The Afghanistan diagram shares many of those problems. It has the dreaded spaghetti topology. It doesn’t indicate loop polarities. Some variables are really concept areas of interest, rather than quantities that can vary. There’s no way to translate it directly to equations (however, the rumor mill has it that there is an underlying model).

Still, the Afghanistan diagram and other messy mind maps like it aren’t useless, as many NYT commenters asserted. First, it might be a good way to summarize the output of a brainstorming session. In that case, the goal is to surface as many relationships as possible up front. Detailed critique of each link or loop along the way tends to bog down such generative processes. If you don’t later drill into the details of the spaghetti to sort out the dynamics, you might remain as muddled as you were when you started, but that doesn’t make the spaghetti intrinsically useless.

Similarly, a spaghetti diagram can be a useful overview of the complicated territory covered by a model. With most audiences, you’d be crazy to start with the full diagram – you’ll just turn people off. Instead, the presentation should build up the big picture from smaller pieces, reflecting on the contribution of each link or loop to the overall dynamics. (Apparently this is how the Afghanistan diagram was actually presented). Of course, that only works if you have an underlying model; otherwise the incomplete formalization of a CLD makes it really easy to draw spurious conclusions. Without a model, all you really have is a dynamic hypothesis – which still might be a lot more than you had before you drew the diagram.

In my own work, I don’t use CLDs very much. I prefer stock-flow diagrams, and I can hardly get out of bed without a real model. Still, thinking back, I can think of two CLDs that have been very successful.

The first (below, click to enlarge) is a work product from the first day of a collaborative workshop on emissions offsets, which Ron Suiter and I ran in California. With support of WSPA, we assembled industry, regulators, NGOs, and offset providers to talk about the pros and cons of including offsets in AB32 regulations (particularly the cap & trade system). Immediately two worldviews emerged: offsets are essential, and offsets are a scam.

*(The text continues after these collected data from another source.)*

Computed values

* orthorhombic ZnGeO$_{3}$ in Pnma, #62: r2SCAN bulk over shear modulus 1.98, longitudinal sound speed 7.64 km/s, transverse sound speed 4.20 km/s, mean sound speed 4.68 km/s, Debye temperature 663 K, minimum lattice thermal conductivity 2.0 W/(m K)
* monoclinic Zr$_{2}$TiC$_{2}$ in C2/m, #12: r2SCAN (remark: metallic, and in good metals electrons carry most of the heat) bulk over shear modulus 1.45, longitudinal sound speed 7.59 km/s, transverse sound speed 4.55 km/s, mean sound speed 5.03 km/s, Debye temperature 614 K, minimum lattice thermal conductivity 1.6 W/(m K)
* monoclinic K$_{2}$MoO$_{4}$ in C2/m, #12: r2SCAN bulk over shear modulus 3.06, longitudinal sound speed 3.88 km/s, transverse sound speed 1.85 km/s, mean sound speed 2.08 km/s, Debye temperature 236 K, minimum lattice thermal conductivity 0.61 W/(m K)
* orthorhombic ordered Hf$_{0.5}$Zr$_{0.5}$PS in Imm2, #44: r2SCAN (remark: metallic, and in good metals electrons carry most of the heat) bulk over shear modulus 1.54, longitudinal sound speed 6.13 km/s, transverse sound speed 3.61 km/s, mean sound speed 4.00 km/s, Debye temperature 456 K, minimum lattice thermal conductivity 1.1 W/(m K)
* NbRhGe in Pnma: r2SCAN (remark: metallic, and in good metals electrons carry most of the heat) bulk over shear modulus 2.24, longitudinal sound speed 6.05 km/s, transverse sound speed 3.20 km/s, mean sound speed 3.58 km/s, Debye temperature 428 K, minimum lattice thermal conductivity 1.1 W/(m K)
* monoclinic La$_{4}$In in P2$_{1}$/c, #14: r2SCAN (remark: metallic, and in good metals electrons carry most of the heat) bulk over shear modulus 3.96, longitudinal sound speed 2.60 km/s, transverse sound speed 1.13 km/s, mean sound speed 1.28 km/s, Debye temperature 118 K, minimum lattice thermal conductivity 0.26 W/(m K)
* Ca3Mn2W2O12 in P1: r²SCAN+U bulk over shear modulus 1.82, longitudinal sound speed 6.53 km/s, transverse sound speed 3.68 km/s, mean sound speed 4.09 km/s, Debye temperature 534 K, minimum lattice thermal conductivity 1.5 W/(m K)
* tetragonal Ba$_{2}$Mn$_{3}$As$_{2}$O$_{2}$ in I4/mmm, #139: r2SCAN (remark: metallic, and in good metals electrons carry most of the heat) bulk over shear modulus 1.43, longitudinal sound speed 4.59 km/s, transverse sound speed 2.76 km/s, mean sound speed 3.05 km/s, Debye temperature 337 K, minimum lattice thermal conductivity 0.77 W/(m K)
* CoPd2 in Immm: r2SCAN (remark: metallic, and in good metals electrons carry most of the heat) bulk over shear modulus 2.92, longitudinal sound speed 4.83 km/s, transverse sound speed 2.34 km/s, mean sound speed 2.63 km/s, Debye temperature 326 K, minimum lattice thermal conductivity 0.92 W/(m K)
* orthorhombic Ta$_{5}$VRu$_{6}$ in Immm, #71: r2SCAN (remark: metallic, and in good metals electrons carry most of the heat) bulk over shear modulus 2.60, longitudinal sound speed 5.25 km/s, transverse sound speed 2.65 km/s, mean sound speed 2.97 km/s, Debye temperature 355 K, minimum lattice thermal conductivity 0.95 W/(m K)
* Fe5Co4Ge in C2/m: r2SCAN (remark: metallic, and in good metals electrons carry most of the heat) bulk over shear modulus 1.70, longitudinal sound speed 6.25 km/s, transverse sound speed 3.59 km/s, mean sound speed 3.99 km/s, Debye temperature 526 K, minimum lattice thermal conductivity 1.5 W/(m K)
* orthorhombic Sr$_{2}$PdCuAs$_{4}$ in Amm2, #38: r2SCAN (remark: metallic, and in good metals electrons carry most of the heat) bulk over shear modulus 2.58, longitudinal sound speed 4.22 km/s, transverse sound speed 2.13 km/s, mean sound speed 2.39 km/s, Debye temperature 256 K, minimum lattice thermal conductivity 0.61 W/(m K)
* Pt3Cu2Ga in Cmmm: r2SCAN (remark: metallic, and in good metals electrons carry most of the heat) bulk over shear modulus 3.24, longitudinal sound speed 4.36 km/s, transverse sound speed 2.04 km/s, mean sound speed 2.29 km/s, Debye temperature 285 K, minimum lattice thermal conductivity 0.82 W/(m K)
* monoclinic Nb$_{4}$W$_{3}$Mo$_{4}$ in C2/m, #12: r2SCAN (remark: metallic, and in good metals electrons carry most of the heat) bulk over shear modulus 2.50, longitudinal sound speed 5.64 km/s, transverse sound speed 2.88 km/s, mean sound speed 3.22 km/s, Debye temperature 377 K, minimum lattice thermal conductivity 0.98 W/(m K)
* half-Heusler MnCoSb in F-43m, #216: r2SCAN (remark: metallic, and in good metals electrons carry most of the heat) bulk over shear modulus 1.68, longitudinal sound speed 4.85 km/s, transverse sound speed 2.79 km/s, mean sound speed 3.10 km/s, Debye temperature 361 K, minimum lattice thermal conductivity 0.89 W/(m K)
* K4BaV6O18 in R3c: r2SCAN bulk over shear modulus 1.85, longitudinal sound speed 4.05 km/s, transverse sound speed 2.27 km/s, mean sound speed 2.53 km/s, Debye temperature 291 K, minimum lattice thermal conductivity 0.72 W/(m K)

This diagram explains both worldviews as competing perceptions about the relative strength of various feedback loops in the diagram.

Like most CLDs, this one’s not completely explicit about the “physics” of the system. Still, it communicated very well. I walked through it at the start of the second day of the workshop, and their were lots of positive comments and subsequent references to the framework. It’s important to note that I didn’t present this as a monolith – I built it up piece by piece (as you can see in the report), with color coding and references to the elements of the first day conversation that backed up each link or loop. I probably could translate this to a stock-flow diagram, but there’s no way I could have created and described it within the time available.

The second is a map of the transport fuels policy space, developed to support conversations with the Energy Commission and others in California:

The colored regions represent three models that were in use at the CEC and CalTrans at the time (around 2005, following AB2076 study). The key insight is not so much the about the specifics of the structure, but that the existing models don’t span the space. The supply and demand side (yellow & red) are covered by separate models, and the only integration is provided by a general equilibrium model (green) with incompatible aggregation and units of measure. I do present this diagram all at once, but only to subject matter experts who can quickly recognize the content.

This model does have a working model counterpart that maps more or less one to one to the CLD concepts:

I find that the stock-flow version (even with a few hidden parameters, as above) does freak people out on first contact, at least if they aren’t familiar with stock-flow diagrams. However, when presented in digestible chunks, it does make sense to them.

It’s interesting to contrast my diagrams with a hybrid stock-flow representation of the transport space, from Jeroen Struben and John Sterman’s work on the alt fuel/vehicle transition:

There’s more than one way to skin a cat.

## 18 thoughts on “Are causal loop diagrams useful?”

1. Scott T Johnson says:

Tom – great overview and examples. Thanks!

2. Tom, great discussion you’ve started.

I’ve vacillated on CLDs. I was initially predisposed to use them back when I first encountered SD (years ago), but then I found that many (most?) published CLDs were less concrete and less understandable than the related S+F, so I gave up on them almost totally.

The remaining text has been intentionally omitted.